This is a story about steps—very special steps. They lead up to the Archbasilica of St. John Lateran in Rome, the cathedral church of the pope, bishop of Rome. We’ll get to those steps in a moment. But first, some background.

St. John Lateran’s Basilica was built over a military fort that had been built in A.D. 193. After the battle at Milvian Bridge, the fort was demolished by troops of the Emperor Constantine, and a few years later, in 313, Constantine gave the site to the bishop of Rome.

One of the many wonders of this church is an Egyptian obelisk. It was originally at the temple of Karnak at Thebes, and it was built by Pharaoh Thutmose IV. Constantine claimed it as he made his way through Egypt and sent it back to Rome. He’d actually intended it to go to Constantinople, but his son wasn’t paying that much attention when the orders were given, and instead, it was loaded—all 455 tons of it—on a ship and sent to Rome. In the 350s, it was set up outside of the Circus Maximus, and over the centuries it slowly sank into the ground. Eventually, it was dug up, and in 1588 it was installed in front of the Lateran Basilica.

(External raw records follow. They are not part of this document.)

First-principles data

According to PBE0@PBE, a two-dimensional (2D) nanosheet of ordered BiSbSe1.5S1.5 [No. 8] (2 layers) (remark: doubtful) has an E_vac − E_CBM of 4.91 eV.
According to DFT-PBEsol, InAl4As3Sb2 [Cm] has a theoretical energy gap of 0.39 eV.
At the r2SCAN+D4 level, ordered Al0.5In0.5GaZnO4 [No. 12] shows a ΔE_f of -2.18 eV atom⁻¹.
Experimentally, Fe (Im-3m) has an ordered moment of 2.2 μB (bcc, for Fe, 0 K, neutron diffraction). According to WC, ferrite (Fe) has a density of states N(E) averaged over approximately E_F ± 0.2 eV of 0.968 states/eV per atom, an avg. Fermi velocity v_F of 4.039 10⁵ m/s, a spin polarisation in the vicinity of the Fermi level of 46.51 % and a largest on-site spin moment of 2.180 Bohr magnetons.
According to DFT-PBEsol, InMo [No. 221] has a mean atomic volume of 17.3 Å3/atom.
According to PET-MAD-S 1.6 (machine-learned potential), ordered In2.5Al0.5N2As [No. 8] has a bulk elastic modulus of 101 GPa.
At the DFT-r2SCAN level, C substituting for N (next to 3 Ta and 3 Ti) in TiTaNb2N4 [No. 156] (under +1.5% of biaxial strain in the (0001) plane, 6.25% C) shows a density of states N(E) averaged over approximately E_F ± 0.4 eV of 0.302 states/eV per atom.
At the DFT-r2SCAN level, BaSrRuSnO6 [No. 82] shows a largest on-site spin moment of 1.155 Bohr magnetons.
According to DFT-HSE06, C substituting for N (site 2 of 6) in GaAl5N6 [No. 8] (1 in 18) (remark: doubtful) has a theoretical HOMO-LUMO gap of 1.433 eV.
Experimentally, Ba2LaCu2TaO8 (P4/mmm) has a = 3.967, c = 12.052 Å (diffraction). At the DFT-r2SCAN level, Ba2LaCu2TaO8 [No. 123] shows a lattice parameter along the a axis of 3.973 Å and a c-axis lattice parameter of 12.06 Å.
At the HSE06@PBE level, the (100) surface of Pb2SSe [Pmmn] (8.6 Å film) shows an E_vac − E_CBM of 3.27 eV.
According to DFT-PBEsol, the (11-20) face of ordered PbTe0.5S0.5 [No. 166] (8.7 Å film) has a γ_surf of 0.33 J m⁻².
According to DFT-PBEsol, a (110) film of GaBi (about 13 Å thick, with Sb for the outermost Bi) has an average nearest-neighbor distance ⟨d_NN⟩ of 2.699 Å, a vertical height h between the lowest and highest atoms of 11.56 Å and a distance from a substituent to the closest unsubstituted atom of the slab of 2.663 Å.
According to RPBE, Ga substituting for Si (site 1 of 4) in TiNbSi4 [No. 51] (12.5% Ga) (remark: doubtful: the average over energy may be far from the value at the Fermi level itself, and can even change the other way) has a density of states N(E) averaged over approximately E_F ± 0.4 eV of 0.315 states/eV per atom.
As measured, GaSe (P63mc) has a hole mass of 1.17 m_e (film, 3 layers, in the basal plane, room-temperature ARPES). According to r2SCAN+D4, δ-GaSe has a reciprocal of the direction-averaged inverse hole effective mass of 0.266 m_e.
At the PBE+D3(BJ) level, a two-dimensional (2D) nanosheet of NbSe2Br2 [No. 2] (1 layer) shows an E_vac − E_VBM of 5.21 eV.
According to DFT-PBEsol, a neutral Al vacancy in W2AlN [P63/mmc] (32-atom cell, from the pure elements) has a ΔE_f of 1.89 eV.
According to HSEsol, a two-dimensional (2D) nanosheet of MoSeTe [No. 186] (1 layer) has a theoretical E_g (direct) of 1.943 eV.
According to revPBE+D3(BJ), ordered Ga0.5Al0.5As [No. 8] (remark: doubtful: it includes the strain energy of another functional's geometry) has a ΔE_f of -0.32 eV atom⁻¹.
According to DFT (LDA), Mg substituting for Sc in ScZnAlO4 [No. 160] (1 in 4) (remark: doubtful) has a cell spin magnetic moment of 0.353 Bohr magnetons and a largest on-site spin moment of 0.024 Bohr magnetons.
According to DFT-PBEsol, Bi substituting for Pt (site 2 of 2) in PdPtS2 [Pmm2] (1 in 8) has a lattice parameter along the a axis of 3.521 Å, a lattice constant b of 6.138 Å, a c-axis lattice parameter of 7.010 Å, an average bond length at the dopant site (4 nearest neighbors) of 2.666 Å and a per-atom volume change ΔV/V_0 of 3.248 %.
According to PET-OMAD-S (machine-learned potential), Ag5Cl3IBr [Imm2] has a Debye temperature from elastic constants of 140.9 K.
At the DFT (LDA) level, zinc-blende SnC shows a mean atomic volume of 15.6 Å3/atom.
Experiment gives TiO2 (rutile, P42/mnm) a mean surface energy of 2.2 J/m² (surface enthalpy). At the Buckingham (force field) level, the (001) face of TiO2 [No. 62] (4.5 Å film) shows a γ_surf of 0.74 J m⁻².
At the DFT-r2SCAN level, the (100) face of Ca2CuO2Cl2 [No. 139] (5.7 Å film) shows a work function φ of 4.71 eV.
In the lab, PtS2 (1T layered, P-3m1) shows a band gap of 1.03 eV (few layers, film, 3.8 nm, 77 K, STS). According to DFT-HSE06, a two-dimensional (2D) nanosheet of PtS2 [No. 164] (2 layers) has a theoretical energy gap of 1.37 eV.
According to DFT-PBEsol, a slab model of the (111) surface of Au (about 13 Å thick, with Ti for the outermost Au) has a work function φ of 3.81 eV.
At the DFT-r2SCAN level, the (100) surface of TiVO4 [Cmmm] (9.7 Å film) shows a magnetic moment per atom of 0.17 μB per atom.
According to DFT-PBE, a two-dimensional (2D) nanosheet of PtPdS4 [No. 10] (1 layer) has a theoretical E_g (direct) of 1.258 eV.
At the DFT-PBE level, antiperovskite Mn3AlN shows a density of states N(E) averaged over approximately E_F ± 0.4 eV of 0.727 states/eV per atom, a spin polarisation in the vicinity of the Fermi level of -21.53 % and a largest on-site spin moment of 0.880 Bohr magnetons.
At the DFT-PBEsol level, Ga substituting for Au in Pt2AuAg [No. 10] (12.5% Ga) shows a lattice parameter along the a axis of 4.845 Å, a lattice constant b of 2.788 Å, a c-axis lattice parameter of 4.925 Å, an average bond length at the dopant site (12 nearest neighbors) of 2.776 Å and a per-atom volume change ΔV/V_0 of -0.506 %.
According to DFT (LDA), Cd substituting for Al (site 2 of 5) in GaAl5N5P [No. 156] (1 in 15) has a lattice parameter along the a axis of 3.198 Å, a c-axis lattice parameter of 16.01 Å, an average bond length at the dopant site (4 nearest neighbors) of 2.194 Å and a per-atom volume change ΔV/V_0 of 2.217 %.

1. Na2CoCuH6 (No. 164): r2SCAN shifted to the HSE06 gap theoretical onset above band gap 0.34 eV, onset of direct absorption at 10 per μm 2.91 eV, direct absorption at 589 nm 0.00 per μm, efficiency of an ideal solar cell 0.5 μm thick by direct absorption 12.4 %
2. RbMnPuO6 (No. 149): r2SCAN shifted to the HSE06 gap theoretical onset above band gap 0.04 eV, onset of direct absorption at 10 per μm 3.14 eV, direct absorption at 589 nm 0.00 per μm, efficiency of an ideal solar cell 0.5 μm thick by direct absorption 8.6 %
3. K2NbCl6 (No. 128): r2SCAN+rVV10 shifted to the HSE06 gap theoretical onset above band gap 0.29 eV, onset of direct absorption at 10 per μm 1.77 eV, direct absorption at 589 nm 0.30 per μm, efficiency of an ideal solar cell 0.5 μm thick by direct absorption 11.6 %
4. BaSr2CaTe4 (P2/m): r2SCAN shifted to the HSE06 gap with spin–orbit coupling theoretical onset above band gap 0.67 eV, onset of direct absorption at 10 per μm 3.14 eV, direct absorption at 589 nm 0.022 per μm, efficiency of an ideal solar cell 0.5 μm thick by direct absorption 7.5 %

This church also has a significant set of sculptures of the original twelve disciples. It also has a statue of Moses with horns coming out of his head. The peculiar depiction is the result of a mistranslation by Jerome, who compiled the Latin Vulgate. As Moses came off of the mountain after receiving the Ten Commandments, the text says his face “shone.” Jerome mistranslated the Hebrew there and rendered it as saying that Moses’ head “had horns.” And so throughout the Renaissance and the Middle Ages, many depictions of Moses show him with horns on his head.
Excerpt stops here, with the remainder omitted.